If you haven’t heard of Centro-matic, it’s certainly not for lack of effort on the group’s part. All the Falsest Hearts Can Try is the Denton band’s third CD in little more than a year; it dates back to a 1998 recording session that produced more than sixty songs, completing a triptych that includes March 1999’s Navigation and August 1999’s The Static vs. the Strings Vol. I. Will Johnson, formerly the drummer for the Dallas buzz band Funland, started Centro-matic in 1995 as a lo-fi solo project. Home-studio inspiration still figures into his modus operandi, but these days Centro-matic is a working four-piece that has moved beyond early influences like Pavement and Sebadoh. Its indie-rock allegiances remain strong enough that many songs here are actually oblique, bittersweet meditations on the mythology of those allegiances. But the band’s garage-pop also has a raggedly ornate quality, largely because of violinist-pianist Scott Danbom.
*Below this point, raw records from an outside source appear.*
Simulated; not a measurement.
{"formula": "Sr2SnS4", "space_group": "Ama2", "property": "surface energy and band edges", "of": {"face": "(1 1 0)", "termination": "S, with 3 S at 0.28 Å beneath it as cut"}, "method": {"name": "r²SCAN+rVV10 on a slab, with HSE06 for the band edges that are marked so", "program": "dft", "known_error": "In our tests on ten faces, ionisation energies were on average 0.4 eV off in HSE06 and 0.8 in r²SCAN, and up to 1.1 and 1.7 too low (MgO), and seven faces' affinities 0.3 and 0.4 eV off on average, and up to 0.9 and 1.2; the surface energy is untested."}, "notes": ["The band edges are the crystal's own, and leave out the face's states in the gap.", "The cut breaks 13.4 Sr–S (2.93 to 3.41 Å) bonds per nm², for the two new faces together.", "The slab is bare and stoichiometric. A learned potential (PET-OMat) chose its cut and starting positions, from which r²SCAN+rVV10 relaxed it, with its middle held. A reconstruction may have been missed.", "The values leave out spin–orbit coupling.", "The remaining notes are on the crystal's structure and ground state.", "The gap in r²SCAN+rVV10 is typically 20 to 30% too narrow, by our tests."], "structure": {"cell": {"a": 9.981, "b": 10.312, "c": 7.269}, "sites": [["Sr", "4a", 0, 0, 0], ["Sr", "4b", 0.25, 0.1912, 0.4607], ["Sn", "4b", 0.25, 0.2773, 0.9725], ["S", "4b", 0.25, 0.0701, 0.8145], ["S", "4b", 0.25, 0.4396, 0.7378], ["S", "8c", 0.0546, 0.2742, 0.1646]], "relaxed_in": "r²SCAN+rVV10", "starting_structure": "a measured one from the Crystallography Open Database", "slab": {"atoms": 70, "thickness_A": 17.9, "surface_cell": {"a": 7.27, "b": 14.35, "gamma": 90.0}}}, "values": {"surface_energy_J_per_m2": 0.47, "ionisation_energy_eV": 6.76, "electron_affinity_eV": 3.73, "ionisation_energy_hse06_eV": 7.13, "electron_affinity_hse06_eV": 3.51, "gap_at_face_eV": 2.9, "filled_surface_states_above_valence_top_eV": 0.13, "tensile_surface_stress_averaged_over_directions_N_per_m": 0.7, "outer_atoms_move_out_from_slab_middle_A": {"S": -0.13}}, "ground_state": {"method": "r²SCAN+rVV10", "program": "dft", "energy_above_hull_meV_per_atom": 20, "magnetic_order": "none"}, "run_times": {"this_property": ["The learned potential PET-OMat, first guess at the structure, which DFT may not use (14 atoms): 9 s on 4 vCPUs (Intel Xeon).", "The learned potential PET-OMat, screening and relaxations of candidate slabs, 3 runs (at most 128 atoms): from 42 s (1 face) to 4.9 min (12 faces) on 16 vCPUs (AMD EPYC), summing to 6.5 min.", "r²SCAN+rVV10 relaxation in a fixed cell, 7 runs (6 k-points, cell with vacuum): from 27 s (28 atoms, 5 steps) to 1.7 min (84 atoms, 6 steps) on 16 vCPUs (AMD EPYC), summing to 6.0 min.", "r²SCAN+rVV10 single point, 8 runs (cell with vacuum): from 24 s (28 atoms, 9 k-points) to 62 s (84 atoms, 6 k-points) on 16 vCPUs (AMD EPYC), summing to 4.3 min.", "r²SCAN+rVV10 single point, 5 runs: from 24 s (14 atoms, 45 k-points) to 41 s (28 atoms, 18 k-points) on 4 vCPUs (AMD EPYC), summing to 2.6 min.", "r²SCAN+rVV10 single point with band energies, 3 runs (cell with vacuum): from 70 s (42 atoms, 9 k-points, bands at 17 k-points) to 2.7 min (84 atoms, 6 k-points, bands at 14 k-points) on 16 vCPUs (AMD EPYC), summing to 5.8 min.", "r²SCAN+rVV10 single point with band energies, 2 runs (14 atoms, bands at 1 k-point): 14 s (18 k-points) and 15 s (24 k-points) on 4 vCPUs (AMD EPYC).", "HSE06 single point with band energies (14 atoms, 18 k-points, bands at 2 k-points): 24 s on 16 vCPUs (AMD EPYC).", "HSE06 single point, 3 runs (cell with vacuum): from 4.4 min (28 atoms, 4 k-points) to 26 min (56 atoms, 4 k-points) on 16 vCPUs (AMD EPYC), summing to 47 min.", "Together these used 19 vCPU-hours.", "These runs were for 4 cuts of its faces together."]}}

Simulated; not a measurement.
{"formula": "CaLa2BiN", "space_group": "P4/mmm", "property": "optical response and colour of a metal", "method": {"name": "r²SCAN+rVV10", "program": "dft", "known_error": "In our tests on 21 metals, its reflectance near 633 nm missed the measured one by 4 percentage points in the median, but by 19 to 28 in copper, TiN and AuAl₂, and in an earlier test by 38 in VN."}, "notes": ["The spectrum is that of independent particles, without local fields or spin–orbit coupling. The free electrons' damping isn't calculated, but taken as 0.1 eV. The transitions between bands are smeared by 0.1 eV, and their lifetimes, which would smooth peaks and dips, are left out.", "A reflectance is a flat surface's at normal incidence, and the colour is that of its mirror reflection in daylight. They and ε are means over polarisations. The film is free-standing and has that mean ε, and the sunlight is AM1.5G. The sphere is far smaller than the wavelength, and a value for a range is a mean over photon energy. The dip is the lowest clear local minimum from 390 to 750 nm, and its place is only rough.", "r²SCAN+rVV10 misplaces the f levels of La, so the transitions from or to them are unreliable.", "The lowest plasmon is taken as the first energy at which ε₁ rises through zero with an ε₂ under 2, or under 5 if that zero is sharp. The strongest peak of energy loss can lie far higher."], "values": {"unscreened_plasma_energy_of_free_electrons_eV": 4.32, "least_unscreened_plasma_energy_over_polarisations_eV": 4.23, "polarisation_of_plasmon_and_onset": "none, as they are those of the mean ε", "lowest_plasmon_eV": 1.9, "interband_onset_eV": null, "width_of_clear_window_above_plasmon_eV": 0.0, "reflectance_percent": {"450 nm": 30, "550 nm": 17, "633 nm": 16, "650 nm": 22}, "permittivity_at_633_nm": {"ε1": 0.88, "ε2": 2.4}, "dip_in_reflectance": {"wavelength_nm": 600, "reflectance_percent": 12}, "interband_ε2": {"0.5 eV": 31, "0.75 eV": 18, "1 eV": 14, "1.25 eV": 12, "1.5 eV": 6.2, "2 eV": 2.1, "3 eV": 8.4, "5 eV": 8.6}, "colour_CIELAB": {"L*": 49, "a*": 2, "b*": -22, "C*": 22}, "sunlight_absorbed_by_an_opaque_piece_percent": 53, "daylight_through_a_10_nm_film_percent": 74, "width_of_hyperbolic_range_eV": 0.0, "absorption_of_a_small_sphere_in_water_um2_per_um3": {"400 to 700 nm": 13, "700 to 1350 nm": 17}, "mean_interband_ε2_from_800_to_2500_nm": 15}, "structure": {"cell": {"a": 5.078, "c": 4.945}, "sites": [["Ca", "1a", 0, 0, 0], ["La", "2e", 0, 0.5, 0.5], ["Bi", "1c", 0.5, 0.5, 0], ["N", "1b", 0, 0, 0.5]], "relaxed_in": "r²SCAN+rVV10", "starting_structure": "a calculated one from the Alexandria database"}, "ground_state": {"method": "r²SCAN+rVV10", "program": "dft", "energy_above_hull_meV_per_atom": 72, "magnetic_order": "none"}, "notes_on_the_results": {"notes": ["The free electrons' plasma energy is 4.32 eV (4.2 across c and 4.5 along c). With the transitions between bands, the lowest plasmon lies at 1.90 eV, where the mean ε₁ rises through zero and ε₂, with the free electrons' part, is 2.6. With such a loss a zero counts only if its width is under a fifth of its energy, and this one's width is 0.32 eV. By axis, the lowest plasmons are: 1.92 eV across c and none under 8 eV (a zero at 1.86 eV is too damped) along c.", "Up to 8 eV, the mean ε₂ of the transitions between bands has a local peak of 14 at 3.8 eV. It is already over 1 at 0.3 eV, the lowest energy that is looked at, so no onset is given. It is over 1 at the plasmon, so no clear window, in which it would stay under 1, opens there.", "At 633 nm, depending on the polarisation, it reflects 17% across c and 12% along c, a contrast of 5 points.", "Between 0.5 and 5 eV, a small sphere of it in water absorbs with its most prominent peak at 1.77 eV, where its cross-section for each volume is 47 μm² per μm³ and ε is −2.8 + 3.4i for the polarisation that absorbs most. By 5 eV that cross-section has risen further, to 59. The sphere's plasmon needs ε₁ near −3.5 and a small ε₂.", "From 7.40 eV to 8 eV, the highest that is looked at, ε₁ is negative for one polarisation and positive for another, and that is the widest of several such stretches. But to count as hyperbolic it has to be larger in size than ε₂ in both, and no such range is 0.05 eV wide. Within that stretch it comes nearest at 7.80 eV, where ε is −1.2 + 5.0i across c and 0.63 + 2.8i along c."]}, "run_times": {"this_property": ["r²SCAN+rVV10 single point with independent-particle optics (5 atoms, 432 k-points, 95 bands, k·p interpolation between the k-points): 37 s on 4 vCPUs (AMD EPYC)."]}}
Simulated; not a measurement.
{"formula": "HgCdSe2", "space_group": "Pmn2_1", "property": "Seebeck coefficient against doping and temperature", "of": {"carriers": "holes"}, "method": {"name": "Boltzmann equation at a constant relaxation time, on r²SCAN's bands with spin–orbit coupling and without rVV10", "program": "The DFT code and BoltzTraP2 26.3.1", "known_error": "In our tests on six undoped semimetals at 300 K, it had the wrong sign in four, and missed the measured coefficients by 9 to 177 μV/K. In later tests with the DFT code on ScAs and WSi₂, whose bands overlap by over 1 eV, it had the right signs, and missed their small coefficients by up to 7 μV/K. In our tests on 18 doped crystals with gaps under 1 eV in r²SCAN, it missed 76 measured coefficients by 24 μV/K in the median, and nine in ten by under 100."}, "notes": ["BoltzTraP2 interpolated the bands from 85 k-points that symmetry leaves distinct, and misses further points near the edges by about 2 meV.", "The undoped values hang on the gap, and the coefficient above all on the assumption that electrons and holes have the same relaxation time.", "Each mass is that of one parabolic band with as many holes and the same conductivity or Seebeck coefficient. Those are of the holes alone, and count the undoped crystal's own among them.", "The values without an axis are for grains of all orientations side by side.", "While one sign of carrier conducts, the coefficient depends on how the relaxation time changes with energy, and not on its length. The second set of values has scattering in proportion to the density of states, which in doped crystals missed measurements by more, nearly always falling short, and sometimes had the wrong sign.", "Doping only moves the Fermi level in the static crystal's bands, which is crude at 10²¹ per cm³. Phonon drag and polarons are left out, and whether the crystal can be so doped or so heated isn't calculated.", "The remaining notes are on the crystal's structure and ground state.", "The ground state's two gaps alone don't show whether spin–orbit coupling has inverted the bands."], "caution": "Some of these results are doubtful; see the notes after them.", "structure": {"cell": {"a": 4.334, "b": 7.478, "c": 7.086}, "sites": [["Hg", "2a", 0, 0.085, 0], ["Cd", "2a", 0, 0.4171, 0.4987], ["Se", "2a", 0, 0.0841, 0.6236], ["Se", "2a", 0, 0.4206, 0.1254]], "relaxed_in": "r²SCAN+rVV10", "starting_structure": "a calculated one from the Alexandria database"}, "values": {"net_doping_per_cm3": [1e+18, 1e+19, 1e+20, 1e+21], "seebeck_coefficient_microvolt_per_K": {"300 K": [195, 268, 128, 48], "600 K": [-106, 169, 210, 89], "900 K": [-99, -12, 247, 124]}, "seebeck_coefficient_with_scattering_by_density_of_states_microvolt_per_K": {"300 K": [-280, -82, 65, 15], "600 K": [-89, -177, -120, 34], "900 K": [-59, -93, -190, 26]}, "seebeck_coefficient_by_axis_microvolt_per_K": {"a": {"300 K": [220, 246, 119, 47], "600 K": [-96, 176, 202, 89], "900 K": [-92, 0, 244, 126]}, "b": {"300 K": [181, 278, 130, 42], "600 K": [-110, 160, 208, 81], "900 K": [-103, -23, 238, 113]}, "c": {"300 K": [167, 299, 140, 53], "600 K": [-114, 169, 222, 97], "900 K": [-104, -15, 259, 132]}}, "conductivity_over_relaxation_time_1e18_per_ohm_m_s": {"300 K": [0.054, 0.34, 2.8, 24], "600 K": [0.55, 0.44, 2.7, 23], "900 K": [1.5, 1.1, 2.7, 23]}, "conductivity_over_relaxation_time_by_axis_1e18_per_ohm_m_s": {"a": {"300 K": [0.073, 0.47, 3.4, 26], "600 K": [0.6, 0.52, 3.1, 26], "900 K": [1.6, 1.2, 3.1, 26]}, "b": {"300 K": [0.049, 0.3, 2.6, 21], "600 K": [0.53, 0.41, 2.5, 20], "900 K": [1.4, 1.0, 2.4, 19]}, "c": {"300 K": [0.041, 0.25, 2.5, 24], "600 K": [0.51, 0.39, 2.5, 24], "900 K": [1.4, 1.0, 2.5, 24]}}, "undoped_seebeck_coefficient_microvolt_per_K": {"300 K": -178, "600 K": -121, "900 K": -105}, "undoped_seebeck_coefficient_with_scattering_by_density_of_states_microvolt_per_K": {"300 K": -148, "600 K": -73, "900 K": -55}, "undoped_seebeck_coefficient_by_axis_microvolt_per_K": {"a": {"300 K": -167, "600 K": -114, "900 K": -98}, "b": {"300 K": -183, "600 K": -124, "900 K": -108}, "c": {"300 K": -188, "600 K": -128, "900 K": -109}}, "undoped_conductivity_over_relaxation_time_1e18_per_ohm_m_s": {"300 K": 0.1, "600 K": 0.66, "900 K": 1.6}, "undoped_conductivity_over_relaxation_time_by_axis_1e18_per_ohm_m_s": {"a": {"300 K": 0.12, "600 K": 0.72, "900 K": 1.7}, "b": {"300 K": 0.1, "600 K": 0.64, "900 K": 1.5}, "c": {"300 K": 0.093, "600 K": 0.62, "900 K": 1.5}}, "undoped_carriers_of_each_sign_per_cm3": {"300 K": 1.3e+17, "600 K": 1.4e+18, "900 K": 4.5e+18}, "fermi_level_below_the_valence_band_top_eV": {"300 K": [-0.07, 0.0, 0.08, 0.3], "600 K": [-0.17, -0.09, 0.05, 0.29], "900 K": [-0.25, -0.18, -0.01, 0.27]}, "conductivity_mass_in_electron_masses": {"300 K": [0.78, 0.84, 1.0, 1.2], "600 K": [0.99, 1.0, 1.1, 1.2], "900 K": [1.1, 1.1, 1.1, 1.2]}, "seebeck_mass_in_electron_masses": {"300 K": [0.75, 0.81, 1.1, 1.6], "600 K": [1.1, 1.1, 1.2, 1.6], "900 K": [1.2, 1.3, 1.3, 1.6]}, "highest_power_factor_over_relaxation_time_1e10_W_per_m_K2_s": {"300 K": 5.4, "600 K": 19, "900 K": 35}, "doping_at_that_power_factor_per_cm3": {"300 K": 1e+21, "600 K": 1e+21, "900 K": 1e+21}, "seebeck_coefficient_at_that_power_factor_microvolt_per_K": {"300 K": 48, "600 K": 89, "900 K": 124}, "with_a_coefficient_of_at_least_100_microvolt_per_K": {"highest_power_factor_over_relaxation_time_1e10_W_per_m_K2_s": {"300 K": 4.7, "600 K": 18}, "doping_at_that_power_factor_per_cm3": {"300 K": 1e+20, "600 K": 7e+20}, "seebeck_coefficient_at_that_power_factor_microvolt_per_K": {"300 K": 110, "600 K": 101}}, "gap_of_these_bands_eV": 0.11}, "ground_state": {"method": "r²SCAN+rVV10", "program": "dft", "energy_above_hull_meV_per_atom": 18, "magnetic_order": "none"}, "notes_on_the_results": {"notes": ["The undoped crystal's own electrons and holes change the coefficient by 10 μV/K or more up to 10¹⁸ per cm³ at 300 K, up to 10¹⁹ at 600 K and up to 10²⁰ at 900 K, and the second set's often at heavier doping and lower temperature too. Those values, of which some even have their sign reversed, hang on the gap, and on giving electrons and holes the same relaxation time. r²SCAN usually makes a gap too narrow. HSE06 gives these bands a gap of 0.56 eV.", "The bands have a gap of 0.11 eV, against a gap of 0.19 eV without spin–orbit coupling. A narrow gap or an overlap can change much with the method, and these results with it.", "Within 0.3 eV of their top, the valence bands have maxima at Γ (one valley) and at Γ (one valley, 0.07 eV lower).", "The highest power factor is sought among the dopings of 10¹⁷ to 10²¹ per cm³ that give the coefficient the carriers' own sign, and leave the Fermi level within 0.5 eV of the gap. At 300, 600 and 900 K it is still rising at one of those limits. At 300 and 600 K its coefficient is under 100 μV/K in size, so the carriers' own conduction of heat would leave a poor thermoelectric.", "The remaining notes are on the crystal's structure and ground state.", "In r²SCAN+rVV10, a gap as narrow as this crystal's is often half the real one, or less."]}, "run_times": {"this_property": ["r²SCAN single point, 2 runs (8 atoms): 14 s (54 k-points) and 26 s (168 k-points) on 4 vCPUs (AMD EPYC).", "r²SCAN single point with band energies (8 atoms, 90 k-points, bands at 120 k-points): 16 s on 16 vCPUs (AMD EPYC).", "r²SCAN single point with band energies (8 atoms, 90 k-points, bands at 4 k-points): 16 s on 4 vCPUs (AMD EPYC).", "r²SCAN+SOC single point with band energies, 4 runs (8 atoms, 90 k-points): from 17 s (bands at 4 k-points) to 31 s (bands at 52 k-points) on 16 vCPUs (AMD EPYC), summing to 1.7 min.", "BoltzTraP2, band interpolation and Boltzmann transport (8 atoms, 14 bands, 85 irreducible k-points): 9 s on 4 vCPUs (AMD EPYC).", "BoltzTraP2, band interpolation and search for valleys (8 atoms, 14 bands, 85 irreducible k-points): 8 s on 4 vCPUs (AMD EPYC).", "Together these used 36 vCPU-minutes."]}}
→ AlH(CH3CH(CH2)CH3)2 + CH3C(CH2)CH3", "doubts": ["Some of these results are doubtful; see the notes after them."], "log10 of the calculated channels' forward rate per second at 200, 300 and 400 °C": {"ωB97M-V": [1.4, 3.6, 5.1], "PBE0-D3(BJ)": [2.2, 4.3, 5.7], "r²SCAN-D4": [3.6, 5.4, 6.4], "ωB97M(2)": [1.1, 3.3, 4.9], "CCSD(T)": [1.1, 3.3, 4.9]}, "notes_on_the_results": {"doubts": ["This molecule is one of the check's. At 140 °C and high pressure, ωB97M-V's rate for single molecules is 280 times too fast."]}}}}, "simulated_growth": {"about": "Simulated every 25 °C. Growth is the metal's atoms a nm² in the last cycle, and counts from 0.15. It's unlimited, as in chemical vapour deposition, if it's over 30 or if a dose of the precursor by itself still deposits over a quarter as much after 200 to 1,600 s of it, on the shared steps, which lack any traps that this cycle's add. That deposit may then still be changing, by tenfold or more. What one reactant deposits otherwise is named at about that share, and etching is a net loss of the metal. Such rates assume an endless supply of gas. Self-limited growth needn't be saturated, since the cycle may clear the residues that stop a reactant by itself: in one such cycle, a tenfold dose of Al(CH3)3 gave 2 to 7 times as much Al at 300 to 500 °C. A window is where growth is self-limited, the metal's share of the deposit is within 9 at.% of the film's, the precursor doesn't go on depositing with its residues, and no foreign solid is named. One is named only if it's favoured at the end of every dose (in unlimited growth, of the precursor's), among the elements and the incomplete set of compounds, nearly all binary, that were calculated. The face also has to hold over one atom a nm² of each of its foreign elements, even if only in whole ligands, so a solid may be favoured within a window too. Of several, the one that gains most for each of its atoms is named, though another may be more stable. That test can rest on a trace of adatoms, whose chemical potential is numerically unsure by 0.3 eV or more, and which may be far too few for that solid to grow. All four functionals put every checked deposition from a halide, a carbonyl or RuO4 too far uphill, by about half of its enthalpy's mean size, so a lack of growth, or etching, may be false even where they agree.", "doubt": "AlF or AlF3 or TiF3 leaves as fast as its vapour pressure in the model allows at 275 to 450 °C in rev-vdW-DF2; 375 to 625 °C in r²SCAN+rVV10; 275 to 475 °C in optB88-vdW; 150 °C in RPBE. That rate is an upper bound, and the pressure can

Meanwhile, Johnson’s Texas rasp adds an alt-country feel to the elemental ballad “Gas Blowin’ Out of Our Eyes” and the understated rock epic “Members of the Show ‘Em How It’s Done,” which offers up lovely harmonies and gently picked guitars with perfect grace and clarity. Bubblegum hooks and buzzy-sweet guitar riffs are still the meat of the Centro-matic experience, and if the giddy “Hercules Now!” only proves that Johnson can still be Guided by Voices when he feels like it, the bright energy and deft musicality of “Huge in Every City” and “Most Everyone Will Find” suggest he’s creeping toward a pop fabulism more on the order of Wilco’s Jeff Tweedy. Wilco didn’t truly blossom until it made a double album, so let’s give Centro-matic a little time — like, oh, maybe six months.